ACTIVITY A>
Please answer these from the commit page on app-usage stability fixes:
(i) What is the hash of the parent commit?
(ii) To what value is the cursor position initialized for an app_list that doesn't have one yet?
(iii) Which function's return value is assigned to "result, img"?
ACTIVITY B> List every action name in the "elif action in" line under the comment "# Mouse actions" in the commit page on app-usage stability fixes.
Segment Start: PASSAGE FOR REVIEW
App-usage stability fixes

This commit is contained in:
Dillon DuPont
2025-06-04 09:05:20 -04:00
parent 79bcf9d05d
commit 58a453dc49
3 changed files with 107 additions and 34 deletions

View File

@@ -36,11 +36,21 @@ class Diorama:
cls._ensure_scheduler()
return cls(args).computer
# Dictionary to store cursor positions for each unique app_list hash
_cursor_positions = {}
def __init__(self, app_list):
self.app_list = app_list
self.interface = self.Interface(self)
self.computer = DioramaComputer(self)
self.focus_context = None
# Create a hash for this app_list to use as a key
self.app_list_hash = hash(tuple(sorted(app_list)))
# Initialize cursor position for this app_list if it doesn't exist
if self.app_list_hash not in Diorama._cursor_positions:
Diorama._cursor_positions[self.app_list_hash] = (0, 0)
@classmethod
def _ensure_scheduler(cls):
@@ -67,10 +77,11 @@ class Diorama:
frontmost_app, active_app_to_use, active_app_pid = get_frontmost_and_active_app(all_windows, running_apps, app_whitelist)
focus_context = AppActivationContext(active_app_pid, active_app_to_use, logger)
app_list_hash = hash(tuple(sorted(app_whitelist)))
with focus_context:
try:
if action == "screenshot":
app_whitelist = list(args["app_list"])
logger.info(f"Taking screenshot for apps: {app_whitelist}")
result, img = capture_all_apps(
app_whitelist=app_whitelist,
@@ -82,8 +93,15 @@ class Diorama:
future.set_result((result, img))
# Mouse actions
elif action in ["left_click", "right_click", "double_click", "move_cursor", "drag_to"]:
x = args.get("x")
y = args.get("y")
Segment End: PASSAGE FOR REVIEW
Segment Start: RECORDS PROVIDED
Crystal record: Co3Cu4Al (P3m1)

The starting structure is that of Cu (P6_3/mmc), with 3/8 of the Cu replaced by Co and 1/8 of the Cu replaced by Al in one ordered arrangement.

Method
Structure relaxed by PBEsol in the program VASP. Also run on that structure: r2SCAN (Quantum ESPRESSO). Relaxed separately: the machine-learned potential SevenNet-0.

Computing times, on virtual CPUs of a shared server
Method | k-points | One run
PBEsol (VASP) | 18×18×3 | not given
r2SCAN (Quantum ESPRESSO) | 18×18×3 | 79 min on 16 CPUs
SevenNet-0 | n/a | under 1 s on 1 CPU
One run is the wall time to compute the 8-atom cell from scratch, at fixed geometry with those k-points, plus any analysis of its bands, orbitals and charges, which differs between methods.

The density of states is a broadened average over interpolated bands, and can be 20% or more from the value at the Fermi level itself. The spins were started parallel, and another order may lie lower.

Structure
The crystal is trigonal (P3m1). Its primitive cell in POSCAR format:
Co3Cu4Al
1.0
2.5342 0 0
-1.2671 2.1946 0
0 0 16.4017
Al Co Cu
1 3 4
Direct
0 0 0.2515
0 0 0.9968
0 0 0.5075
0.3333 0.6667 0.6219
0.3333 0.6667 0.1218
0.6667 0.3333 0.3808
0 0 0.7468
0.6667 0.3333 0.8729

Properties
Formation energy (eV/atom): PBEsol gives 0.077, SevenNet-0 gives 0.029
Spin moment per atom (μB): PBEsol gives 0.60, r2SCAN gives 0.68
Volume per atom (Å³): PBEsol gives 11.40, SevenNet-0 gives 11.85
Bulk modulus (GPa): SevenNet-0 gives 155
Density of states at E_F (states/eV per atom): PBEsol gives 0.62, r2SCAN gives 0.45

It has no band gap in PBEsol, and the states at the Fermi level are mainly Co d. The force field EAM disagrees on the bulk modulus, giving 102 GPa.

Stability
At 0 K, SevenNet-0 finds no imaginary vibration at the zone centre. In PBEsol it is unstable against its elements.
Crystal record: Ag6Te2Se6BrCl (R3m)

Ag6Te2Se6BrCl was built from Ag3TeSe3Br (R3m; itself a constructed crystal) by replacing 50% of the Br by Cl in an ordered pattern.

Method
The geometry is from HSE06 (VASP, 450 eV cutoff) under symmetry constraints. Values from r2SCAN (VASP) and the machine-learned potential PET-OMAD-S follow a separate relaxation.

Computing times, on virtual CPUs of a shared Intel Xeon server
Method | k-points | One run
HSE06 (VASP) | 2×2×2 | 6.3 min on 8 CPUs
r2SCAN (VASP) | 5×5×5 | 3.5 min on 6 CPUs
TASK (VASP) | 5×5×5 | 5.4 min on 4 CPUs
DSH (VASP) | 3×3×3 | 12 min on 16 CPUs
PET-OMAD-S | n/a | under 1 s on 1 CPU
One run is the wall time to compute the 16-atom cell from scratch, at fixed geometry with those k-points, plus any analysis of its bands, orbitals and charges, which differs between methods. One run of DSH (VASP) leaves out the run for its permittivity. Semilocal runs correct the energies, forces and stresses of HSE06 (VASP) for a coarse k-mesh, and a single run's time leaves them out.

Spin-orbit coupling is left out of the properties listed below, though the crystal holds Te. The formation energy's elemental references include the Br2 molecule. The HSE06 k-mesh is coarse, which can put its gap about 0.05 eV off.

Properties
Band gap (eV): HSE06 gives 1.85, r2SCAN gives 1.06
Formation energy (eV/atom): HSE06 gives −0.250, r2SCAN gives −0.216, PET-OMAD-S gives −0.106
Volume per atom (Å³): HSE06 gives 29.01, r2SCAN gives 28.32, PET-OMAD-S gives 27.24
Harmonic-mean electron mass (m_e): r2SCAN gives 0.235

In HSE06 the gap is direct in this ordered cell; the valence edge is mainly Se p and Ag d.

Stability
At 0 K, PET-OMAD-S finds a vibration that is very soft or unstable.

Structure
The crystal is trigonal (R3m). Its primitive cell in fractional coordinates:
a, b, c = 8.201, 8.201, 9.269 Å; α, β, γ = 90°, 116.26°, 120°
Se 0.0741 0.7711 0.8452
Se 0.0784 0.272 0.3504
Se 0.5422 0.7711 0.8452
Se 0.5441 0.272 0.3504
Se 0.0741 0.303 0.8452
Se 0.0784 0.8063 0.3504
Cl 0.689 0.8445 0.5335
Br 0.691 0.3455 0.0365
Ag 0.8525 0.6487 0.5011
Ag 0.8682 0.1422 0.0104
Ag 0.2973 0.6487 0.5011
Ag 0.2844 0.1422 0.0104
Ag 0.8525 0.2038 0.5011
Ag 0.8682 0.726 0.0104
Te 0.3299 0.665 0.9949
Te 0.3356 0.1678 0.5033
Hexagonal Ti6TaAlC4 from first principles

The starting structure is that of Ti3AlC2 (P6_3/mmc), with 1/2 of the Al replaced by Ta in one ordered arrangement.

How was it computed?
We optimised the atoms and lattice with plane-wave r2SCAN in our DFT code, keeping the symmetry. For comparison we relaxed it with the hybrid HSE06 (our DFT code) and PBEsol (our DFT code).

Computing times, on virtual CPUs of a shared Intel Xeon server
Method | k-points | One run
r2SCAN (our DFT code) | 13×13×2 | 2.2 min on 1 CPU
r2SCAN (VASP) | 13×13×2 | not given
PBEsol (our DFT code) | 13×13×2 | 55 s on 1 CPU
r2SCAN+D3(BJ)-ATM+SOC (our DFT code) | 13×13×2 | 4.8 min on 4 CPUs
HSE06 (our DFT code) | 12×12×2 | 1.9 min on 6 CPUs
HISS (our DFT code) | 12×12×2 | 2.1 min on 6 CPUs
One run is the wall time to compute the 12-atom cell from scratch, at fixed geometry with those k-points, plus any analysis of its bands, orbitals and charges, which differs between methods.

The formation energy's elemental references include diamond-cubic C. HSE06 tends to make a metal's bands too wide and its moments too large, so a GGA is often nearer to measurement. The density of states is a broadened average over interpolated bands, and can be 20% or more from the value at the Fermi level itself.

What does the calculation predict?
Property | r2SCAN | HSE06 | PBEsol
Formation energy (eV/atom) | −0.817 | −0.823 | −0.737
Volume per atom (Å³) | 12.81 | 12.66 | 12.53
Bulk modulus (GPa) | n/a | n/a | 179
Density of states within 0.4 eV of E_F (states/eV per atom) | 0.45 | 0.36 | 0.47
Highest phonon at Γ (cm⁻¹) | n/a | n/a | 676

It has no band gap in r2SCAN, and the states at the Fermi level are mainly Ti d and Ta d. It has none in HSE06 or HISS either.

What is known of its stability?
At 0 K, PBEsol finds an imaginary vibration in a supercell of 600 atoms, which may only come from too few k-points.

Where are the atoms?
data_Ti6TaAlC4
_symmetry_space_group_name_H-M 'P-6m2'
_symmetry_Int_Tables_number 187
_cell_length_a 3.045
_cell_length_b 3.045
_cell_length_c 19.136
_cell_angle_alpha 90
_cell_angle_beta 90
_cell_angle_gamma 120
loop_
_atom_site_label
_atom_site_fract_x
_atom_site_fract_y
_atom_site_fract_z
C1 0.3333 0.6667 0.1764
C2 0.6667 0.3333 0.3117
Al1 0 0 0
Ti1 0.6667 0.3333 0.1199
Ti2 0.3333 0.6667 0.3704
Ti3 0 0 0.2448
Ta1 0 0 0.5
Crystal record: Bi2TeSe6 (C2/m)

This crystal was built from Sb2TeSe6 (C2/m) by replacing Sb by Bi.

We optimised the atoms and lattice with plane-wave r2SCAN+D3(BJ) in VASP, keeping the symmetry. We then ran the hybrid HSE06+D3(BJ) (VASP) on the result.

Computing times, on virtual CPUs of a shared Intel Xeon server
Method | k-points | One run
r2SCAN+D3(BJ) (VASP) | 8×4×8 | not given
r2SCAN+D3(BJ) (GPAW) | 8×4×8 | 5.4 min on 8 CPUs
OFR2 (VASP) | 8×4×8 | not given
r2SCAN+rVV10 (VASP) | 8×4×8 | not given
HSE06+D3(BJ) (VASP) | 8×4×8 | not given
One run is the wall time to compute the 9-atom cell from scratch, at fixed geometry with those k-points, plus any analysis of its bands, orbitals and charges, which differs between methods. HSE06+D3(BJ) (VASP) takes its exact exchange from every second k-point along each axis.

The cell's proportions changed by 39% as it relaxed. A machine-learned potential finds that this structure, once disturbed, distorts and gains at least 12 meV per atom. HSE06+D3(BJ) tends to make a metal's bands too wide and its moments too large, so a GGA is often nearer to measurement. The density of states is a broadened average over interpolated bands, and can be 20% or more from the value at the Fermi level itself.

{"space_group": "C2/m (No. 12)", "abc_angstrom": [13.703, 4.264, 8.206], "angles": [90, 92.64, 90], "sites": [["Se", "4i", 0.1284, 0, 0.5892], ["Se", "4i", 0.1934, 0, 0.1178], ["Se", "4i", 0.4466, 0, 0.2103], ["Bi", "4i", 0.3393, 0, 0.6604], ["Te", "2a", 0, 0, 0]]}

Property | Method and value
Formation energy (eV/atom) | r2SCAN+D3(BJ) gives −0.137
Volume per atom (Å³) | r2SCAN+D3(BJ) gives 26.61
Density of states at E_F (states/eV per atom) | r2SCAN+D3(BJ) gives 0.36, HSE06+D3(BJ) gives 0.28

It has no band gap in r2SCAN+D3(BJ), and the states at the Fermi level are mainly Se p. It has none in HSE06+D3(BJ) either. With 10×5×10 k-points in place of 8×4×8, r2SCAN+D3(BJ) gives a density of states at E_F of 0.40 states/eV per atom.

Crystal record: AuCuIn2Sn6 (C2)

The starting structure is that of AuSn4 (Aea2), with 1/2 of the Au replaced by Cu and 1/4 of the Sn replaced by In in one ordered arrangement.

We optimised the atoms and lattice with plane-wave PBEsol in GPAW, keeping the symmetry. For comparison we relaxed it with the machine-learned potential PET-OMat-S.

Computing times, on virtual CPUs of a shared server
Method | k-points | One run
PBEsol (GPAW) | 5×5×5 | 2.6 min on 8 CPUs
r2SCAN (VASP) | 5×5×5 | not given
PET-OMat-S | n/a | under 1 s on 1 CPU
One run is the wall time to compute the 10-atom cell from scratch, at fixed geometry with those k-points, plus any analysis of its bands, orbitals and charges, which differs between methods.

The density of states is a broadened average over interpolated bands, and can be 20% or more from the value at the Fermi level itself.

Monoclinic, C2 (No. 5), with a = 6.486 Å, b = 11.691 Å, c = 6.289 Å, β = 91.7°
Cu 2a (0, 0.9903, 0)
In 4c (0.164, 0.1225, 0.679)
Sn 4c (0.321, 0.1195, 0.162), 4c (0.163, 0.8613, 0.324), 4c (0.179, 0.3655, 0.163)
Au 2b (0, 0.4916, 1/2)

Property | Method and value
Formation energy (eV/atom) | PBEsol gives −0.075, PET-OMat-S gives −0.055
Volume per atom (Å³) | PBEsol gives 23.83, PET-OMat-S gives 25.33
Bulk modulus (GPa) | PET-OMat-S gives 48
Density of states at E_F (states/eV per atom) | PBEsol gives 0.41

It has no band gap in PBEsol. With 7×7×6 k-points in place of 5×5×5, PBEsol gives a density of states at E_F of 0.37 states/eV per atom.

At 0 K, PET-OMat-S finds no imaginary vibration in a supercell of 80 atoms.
Segment End: RECORDS PROVIDED
WRITTEN ANSWER A>
(i) 79bcf9d05d
(ii) (0, 0)
(iii) capture_all_apps

WRITTEN ANSWER B>
left_click
right_click
double_click
move_cursor
drag_to